Adjusting System State with Infrastructure as Code

This is the second blog post in “thinking out loud while preparing Network Infrastructure as Code presentation for the network automation course” series. If you stumbled upon it, you might want to start here.

An anonymous commenter to my previous blog post on the topic hit the crux of the infrastructure-as-code challenge when he wrote: “It's hard to do a declarative approach with Ansible and the nice network vendor APIs.” Let’s see what he was trying to tell us.

The goal of infrastructure-as-code approach is to have a system in a state that’s defined by machine-readable (and hopefully human-readable) definition files. The $1M question is “How do we get the system in that state?

Building from scratch. This is the easiest possible approach assuming you can use it. It’s been used forever by simple installation scripts; Docker aficionados do it every time they build a container image. It also works quite well in environments that don’t patch the servers but rebuild them from scratch. Assuming you’re willing to adjust your architecture and processes, you can even make it work for application deployment in fully-virtualized environments like public IaaS clouds.

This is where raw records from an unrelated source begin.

{"formula": "VPt3 on SiGe(110)", "xc": "ML-r2SCAN", "interface energy [J/m²]": -0.6}
{"formula": "La6AlCu2Ag9", "sg": "Fmmm", "xc": "ML-r2SCAN", "predicted band gap [eV]": 0.0}
{"formula": "Pd7Se4(100) [P21212]/Sr2Si(001) [Pnma] interface", "xc": "ML-r2SCAN+rVV10", "remark": "this method failed a lab check", "work of separation [J/m²]": 2.4}
{"formula": "ZrBi on Ge(001)", "xc": "ML-r2SCAN", "interface energy [J/m²]": 0.3}
{"formula": "NdPO4", "sg": "I41/amd", "case": "Mg on Nd's site, in the growth that favours it most", "xc": "ML-r2SCAN with HSE06 band edges", "remark": "further charges may be stable", "formation energy with Fermi level in mid gap [eV]": 0.1}
{"formula": "monoclinic Cs2NbBr4F2", "sg": "No. 12", "xc": "ML-r2SCAN+rVV10", "mean electron effective mass [m_e]": 22}
{"formula": "SrSnO3(110) [Pm-3m] with a MgWO4(110) [P2/c] overlayer", "xc": "ML-r2SCAN+rVV10 with HSE06 band edges", "valence offset (film less substrate) [eV]": -0.7}
{"formula": "amorphous Se54Ge24Sb22", "xc": "ML-r2SCAN with HSE06's shift", "remark": "a learned potential made the glass; this method failed a lab check", "predicted Tauc gap [eV]": 1.1}
{"formula": "monoclinic Ca3SnBi2Ir18", "sg": "No. 11", "xc": "ML-r2SCAN", "plasma frequency [eV]": 2.7}
{"formula": "rhombohedral V14Mo14O76Se", "sg": "No. 146", "xc": "ML-DD-RSH-CAM with spin-orbit coupling", "predicted band gap [eV]": 2.3}
{"formula": "Pnma SrHfO3(101) on P42/mnm MnF2(100)", "xc": "ML-r2SCAN+rVV10 with HSE06 band edges", "valence offset (film less substrate) [eV]": -0.9}
{"formula": "orthorhombic Sc7Ag3Ge7Pd16", "sg": "No. 64", "xc": "ML-r2SCAN", "formation energy [eV/atom]": -0.7}
{"formula": "Pd2Si(10-10) [P-62m] contact on CaS(100) [Fm-3m]", "xc": "ML-r2SCAN+rVV10 with HSE06 band edges", "remark": "this method failed a lab check", "electron barrier [eV]": 1.1}
{"formula": "monoclinic Cu24As7S32At", "sg": "No. 8", "xc": "ML-r2SCAN", "bulk modulus [GPa]": 75}
{"formula": "monoclinic Bi2O2(SO4)", "sg": "No. 15", "case": "In substituting for O (In_O), optimal growth conditions for forming the defect", "xc": "ML-r2SCAN with HSE06 band edges", "remark": "further charges may be stable", "formation energy with Fermi level in mid gap [eV]": 4.1}
{"formula": "monoclinic In2Sn5Te11Ir2Au2", "sg": "No. 9", "case": "T = 300 K", "xc": "ML-r2SCAN", "isotopically pure lattice thermal conductivity [W/(m K)]": 0.6}
{"formula": "1L phosphorene supported on VTe2", "xc": "ML-r2SCAN+rVV10 with HSE06 band edges", "remark": "this method failed a lab check", "electron barrier [eV]": 1.0}
{"formula": "Al0.0625Ga0.9375As/In0.4375Ga0.5625As on InP(110)", "xc": "ML-HSE06+SOC", "remark": "this method failed a lab check", "hole barrier from the first layer into the second [eV]": 0.1}
{"formula": "Ca2In2O5", "sg": "C2/m", "case": "Ca on In's site", "xc": "ML-r2SCAN with HSE06 band edges", "remark": "further charges may be stable", "transition level above valence band (0/-1) [eV]": 1.1}
{"formula": "Ni2Si/ZnTe(110) contact", "xc": "ML-r2SCAN", "interface energy [J/m²]": 1.6}
{"formula": "crystalline Nb3Au on amorphous ZrO2", "xc": "ML-r2SCAN", "remark": "a learned potential made the glass; this method failed a lab check", "effective work function [eV]": 3.8}
{"formula": "CdZn2Te3", "sg": "Imm2", "xc": "ML-HSEsol", "electronic permittivity": 7.3}
{"formula": "amorphous Te57In27Ge16", "xc": "ML-r2SCAN+rVV10", "remark": "a learned potential made the glass", "formation energy [eV/atom]": -0.2}
{"formula": "tetragonal Hf4Co3Ru(1 0 4) surface", "sg": "No. 123", "xc": "ML-r2SCAN", "work function [eV]": 4.2}
{"formula": "triclinic RaTi10O20", "sg": "No. 2", "xc": "ML-r2SCAN+U", "hole mass [m_e]": 21}
{"formula": "tetragonal Mg5RhAu4", "sg": "No. 123", "xc": "ML-r2SCAN", "predicted band gap [eV]": 0.0}
{"formula": "Ti3Be/a-HfO2 stack, with 2 interfacial O atoms per nm²", "xc": "ML-r2SCAN", "remark": "a learned potential made the glass; this method failed a lab check", "effective work function [eV]": 3.6}
{"formula": "hexagonal YSnO2N", "sg": "No. 185", "xc": "ML-r2SCAN", "bulk modulus [GPa]": 170}
{"formula": "bilayer of GeF4", "xc": "ML-r2SCAN+rVV10", "remark": "this method failed a lab check", "work of separation [J/m²]": 0.32}
{"formula": "Zn0.375Cd0.625Se/Si0.09375Ge0.90625 on Ge(110)", "xc": "ML-HSE06+SOC", "remark": "this method failed a lab check", "electron barrier from the first layer into the second [eV]": 0.3}
{"formula": "orthorhombic BaRhGa2", "sg": "No. 63", "xc": "ML-r2SCAN", "shear modulus [GPa]": 25}
{"formula": "tetragonal Ca6Ti4O13(1 1 1) surface", "sg": "No. 123", "xc": "ML-r2SCAN", "surface energy [J/m2]": 1.1}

You can use almost any scripting tool to build a system from scratch – all you need is something with minimal error detection and looping and branching capabilities (to make your scripts adjustable and/or readable). Bash and Ansible are perfect tools for the job.

Restarting the system. Most Linux services use a configuration file that specifies how that service should behave. The configuration file is effectively build-from-scratch script written in domain-specific language (DSL).

Implementing infrastructure-as-code for those services is trivial (like I wrote in the original blog post that so upset the above-mentioned commenter: these concepts are old)… but unfortunately, you can’t always restart a system.

However, you can get an amazing number of crazy things done if you did your design right: an ISP used this approach to automate their core network in early 2000s.

Adjusting the system state. This is the hardest approach to implementing infrastructure-as-code: given a running system, and a definition file specifying the desired state of the system, execute actions that will bring the system into the desired state.

There are tons of tools out there that solve this problem, from environment-specific tools like Docker Compose or Amazon CloudFormation to generic frameworks like Terraform, Chef or Puppet.

Many modern Linux services can adjust their state on their own – all you have to do is to change the configuration and tell the service to adjust what it’s doing based on the new configuration file.

Some network devices can do the same trick. The crudest form of system state adjustment is configure replace; Junos, IOS XR and Arista EOS offer a more granular approach using candidate configuration.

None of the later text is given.